Staging America
Cornerstone and Community-Based Theater
May 2003, 272 pages. Southern Illinois University Press, Robert A. Shanke, Theater in America Series, editor, 800-346-2680 or 618-453-2281, www.siu.edu/~siupress
In Staging America: Cornerstone and Community-Based Theater, Sonja Kuftinec scrutinizes the complexities of artistic attempts to build and represent community. Kuftinec, who is associate professor of theater arts and dance at the University of Minnesota, describes such attempts as "animating community" and focuses on Los Angeles-based Cornerstone Theater as a case study to question what is community and to explore the elements that define and build community. Dr. Kuftinec's book engages in a specific discourse engaged by academics in contemporary critical studies that challenges singular notions of identity, and thereby community. Such studies posit the world to be diverse, multiple, and contradictory, rather than homogenous, singular, and unilateral. Although her style of writing and vocabulary are embedded in this academic practice, her thorough scholarship resonates for anyone who invests time, energy, and resources in cultural initiatives that build communities.

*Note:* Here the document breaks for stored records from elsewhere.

formula, space group, system, theory, E_vac − E_F [eV]
Nb₂Te₃, Pnma, (013) facet, ML-DFT-PBEsol, 4.66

C₁₀H₂₁NO₃ [P1, No. 1] | ML-r²SCAN+rVV10 | distance to the next valence band 0.11 eV
Ba₂AuZn₇ [P4mm, No. 99] | ML-r2SCAN | interband ε2 (3 eV) 6.5
PrAlO₃ [Pnma, No. 62] | ML-r2SCAN | electron Frohlich coupling 2.2
La2NiSi2 [P4/mbm] | ML-r2SCAN | resistivity times mean free path along best axis 28 ×10⁻¹⁶ Ω m²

Estimates, from a fitted model

Columns: ML-estimated elastic stiffness c_33 [GPa]; ML-estimated average atomic volume [Å³/atom]; ML-estimated linear coefficient of thermal expansion [ppm/K]; ML-estimated enthalpy of formation ΔH_f [eV per atom]; ML-estimated volume modulus [GPa]
NbSb = 207, 20.7, 8.6, -0.38, 132
LiSH0.6K0.4 = 29.3, 18.10, 26.3, -1.12, 19.4
Zn2Ge0.99Si0.01O4 = 216, 13.36, 0.8, -1.93, 118
Tb0.99Y0.01 = 73, 32.2, 10.2, -0.07, 39.0
Zn0.6Mn2.4O4 = 222, 10.66, 8.8, -2.01, 177
Mg3Al8MnSi6 = 157, 17.03, 14.4, -0.12, 83
VKH2O4 = 42.8, 12.73, 28.2, -1.87, 26.8
Fe2YB2C = 266, 10.98, 9.1, -0.45, 178
VHoS4 = 114, 21.7, 10.0, -1.41, 61
Mg13B6N12H8 = 138, 11.70, 9.7, -0.90, 67
InTaS4 = 79, 21.7, 10.7, -0.90, 42.9
Cr0.95Hf0.05B2 = 354, 7.91, 9.4, -0.43, 234
Tb0.5Y4.5Si3 = 126, 24.3, 11.0, -0.82, 75
Co2Ge9N14 = 357, 11.87, 5.6, -0.22, 183
NiKBr3 = 41.7, 27.5, 30.3, -1.24, 19.5
Eu2O2(CN2) = 171, 14.29, 8.7, -2.09, 104
MnO21Si6Sr8 = 152, 14.30, 9.8, -3.29, 101
Sr(HO)2 = 35.5, 11.96, 14.1, -2.01, 31.8
Ti0.6Zr0.4O2 = 323, 11.06, 7.1, -3.46, 170
Cs6AlSbAs6Sn3 = 43.8, 36.8, 22.7, -0.55, 20.5
Sb3Mo5 = 295, 18.30, 9.0, -0.07, 160
Mn2TiDy4O10 = 244, 12.41, 8.6, -3.35, 159
SrZn2F6 = 94, 13.81, 12.6, -3.17, 69
Mg0.029Hf0.029Al0.942As0.06N0.94 = 313, 11.25, 4.0, -1.55, 183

Ca2O3Sr (Immm); ML-DFT (r2SCAN); r2SCAN-calculated ε_inf: 3.50
amorphous SiO2/HfO2 with an oxide layer of 50% Cs and 50% Na; ML-DFT (r2SCAN) (remark: a learned potential made the glass; this method failed a lab check; the HfO2 is largely crystalline); threshold voltage shift ΔV_th: -2.055 V
Gd3O24Y13 (C2); ML-r²SCAN and HSE06; ε(0): 12.7
interface between Co(0001) and LaAlO3(10−14); ML-r²SCAN+rVV10 with HSE06 band edges; n-SBH: 1.56 eV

At the ML-r2SCAN+rVV10 level, ZrNi3Se5 (space group P3m1) shows a magnetisation μ0M of 0.005 T.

Machine-learning estimates for materials that may not exist (not first-principles results).

[an ML model of a learned potential] amorphous 75SiO2·16SrO·9TiO2: density (d) = 2.7 g/cm3
[an ML model of a learned potential] amorphous As19Te21Sb8Se52: density (d) = 4.8 g/cm3
[an ML model of a learned potential] amorphous Mg18Ge12Te58Se12: density (d) = 4.9 g/cm3
[an ML model of a learned potential] amorphous Ge35Se65: density (d) = 4.1 g/cm3
[an ML model of a learned potential] amorphous 36.8SrO·14.9Sc2O3·28.7SiO2·19.5TiO2: density (d) = 3.7 g/cm3
[an ML model of a learned potential] amorphous Si0.77Sc0.15Al0.08O1.063N0.548: density (d) = 2.8 g/cm3
[an ML model of a learned potential] amorphous Si14As29Te57: density (d) = 4.9 g/cm3
[an ML model of a learned potential] amorphous Si56Al23O21 oxide: density (d) = 2.4 g/cm3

Staging America begins by establishing a history of community-based theater in this country. It starts in the early twentieth century when civic theater pageantry showed immigrant audiences didactic representations of how to behave, think, and feel as residents of the United States. The pageant's boosterism of the U.S. — with its mise-en-scène of flag waving, boisterous performances of nationalist songs and pledges of allegiance, and representations of how to act as citizen — demonstrated to immigrants this nation's beliefs, practices, culture, and identity. Pageantry, Dr. Kuftinec carefully points out, did not intend to erase ethnic and cultural differences, but certainly such differences had no place in these performances of a nationalist, popular identity. The book's historical survey next describes grass-roots theater, folk theater, and the Little Theater Movement's construction of an alternate identity that was based on rural people and lifestyles and that contrasted with popular urban-based Broadway shows. Staging America goes on to describe the period of the 1930s to 1970s as one of socialism, civil rights, and identity politics, resulting in theater companies and movements that spoke on behalf of workers and unions, engaged in political discourse, and represented ethnic minorities struggling to be recognized in a “White America.”
This history provides a backdrop and context for understanding Cornerstone's plays. Cornerstone's work aims to compensate for the homogenizing effects of the early pageantry, align with grass-roots and folk theater's focus on representing rural communities, and articulate the voices of ethnic and cultural differences just as did the work of socialists, civil rights activists, and cultural critics.
Establishing the history of community-based theater is Staging America's starting point. The real work, however, lies in the subsequent chapters that examine specific moments of stress when Cornerstone and community members are deciding how to represent and define their community. These stressful moments are essential to Dr. Kuftinec because they reveal the challenges in representing and building a community. They occur, for example, when key voices of the community are not involved, when community members have differing ideas about who they are as a community, and when either Cornerstone or community members censor the play due to discomfort about how to represent the community. Specific instances involved Cornerstone members' disapproving the use of a community member's racist language and of a community's exclusion of people and ideas that differed from the popular norm. These moments are complicated, too, by a commitment to aesthetic standards that sometimes conflict with Cornerstone's sense of social responsibility in portraying a community.
Underlying Staging America is the notion that “community” is not easily defined, not always apparent, and depends upon both inclusion and exclusion. As such, Dr. Kuftinec discourages the concept of community as fixed, easily identifiable, and all-inclusive. Therefore, the act of building community depends on identifying, representing, and activating the many voices that compose a community, whether the community is a rural town of a few residents or the national community. The challenge for artists who want to help construct community identity is deciding what and who to include and exclude while also pursuing their aesthetic interests.
As grantmakers — that is, as agents in influencing culture — we have a particular responsibility to be critical of the work of community-based artists who participate in defining and animating community. (By “critical” I do not mean wariness, but rather the intellectual activity of questioning and examining.) Grantmakers can be repositories not only of financial support but of intellectual resources as well. If we understand scholarship such as Staging America we can inform our partnerships with artists and communities so they honor the many diverse and divergent voices present at the microcosmic level of rural, suburban, and urban communities, and thereby influence national identify at a macrocosmic level. Therefore, I recommend reading Staging America with attention not only to the history of community-based theater and the compelling story of Cornerstone Theater Company, but also to Dr. Kuftinec's well-crafted inquiry into the ways that art and society intersect to construct culture.